Immigration officials go to court to get Denver records

Posted at 4:29 PM, Feb 10, 2020
and last updated 2020-02-10 18:29:36-05

DENVER (AP) — U.S. immigration officials are asking a federal judge to force Denver to turn over information about four men accused of crimes who are subject to deportation after the city refused to comply with its order to do so.

In a continued escalation of the conflict between federal officials and so-called sanctuary cities, U.S. Immigration and Customs Enforcement filed a complaint in Denver federal court Thursday asking that a judge enforce administrative subpoenas it issued to the Denver’s sheriff department last month for information such as addresses, identification and arrest reports on the three Mexicans and a Honduran.

Accusing ICE of seeking the information for “political reasons,” Denver said it would not comply unless a judge determined that the orders were appropriate.

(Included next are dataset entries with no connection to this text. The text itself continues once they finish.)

compound; space group; system; lab value; functional; remark; result
hexagonal La2O3; P-3m1; -2% uniaxial strain along [0001]; -; GGA-PBE; -; "E(ε) − E(0) 2.027 meV/atom; axial stress under uniaxial loading (tensile positive) -1.791 GPa"
B1 AgBr; -; started as rocksalt; formation enthalpy -100.4 kJ/mol (bromargyrite, 298 K); r²SCAN+D3(BJ)+SOC; -; E_f -0.57 eV per atom
barium yttrium manganese oxide Ba2YMn3O8; #123; -; -; r²SCAN; -; magnetic moment 0.86 μB/atom
GaBAs2; R3m; +1.5% biaxial strain in the (0001) plane; -; GGA-PBEsol; -; "E(ε) − E(0) 4.696 meV/atom; ⟨σ∥⟩ (tension positive) 2.812 GPa"
YNbO4; I-4m2; on the lattice of TiNbO4; -; GGA-PBEsol; -; "mean distance to the closest neighbouring atom 1.929 Å; ⟨d⟩ from the Y site to its 6 NNs 2.099 Å"
Nb2CuCo intermetallic; #123; -3% uniaxial strain along [110]; -; MACE-MPA-0 (machine-learned potential); -; "E(ε) − E(0) 3.170 meV/atom; axial stress under uniaxial loading (tensile positive) -2.128 GPa"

Denver officials declined to comment on the latest move by ICE on Monday, as did the U.S. Attorney’s Office for Colorado, which is representing ICE in court.

According to ICE, all four men have been deported multiple times. One of the men from Mexico was arrested in Denver for sexual assault, another for vehicular homicide and a third for child abuse and strangulation assault. The Honduran man was arrested on domestic violence charges.

Three of the men have been released from the jail, and one was still being held. Denver jail officials notified ICE before the three were released. But there was not enough time for ICE agents to get to the jail before they were freed, according to the ICE court filing.

In a letter last week explaining the city’s refusal to comply with the subpoenas, Chad Sublet, the attorney for Denver’s Department of Safety, said that ICE already had access to the state and federal database to which the city feeds information. He pointed out that ICE had already accessed biometric data like fingerprints about the men that the Denver jail had shared when the four men were booked.

However, in its court filing, ICE said the database often does not have updated address information and only very basic information about criminal allegations.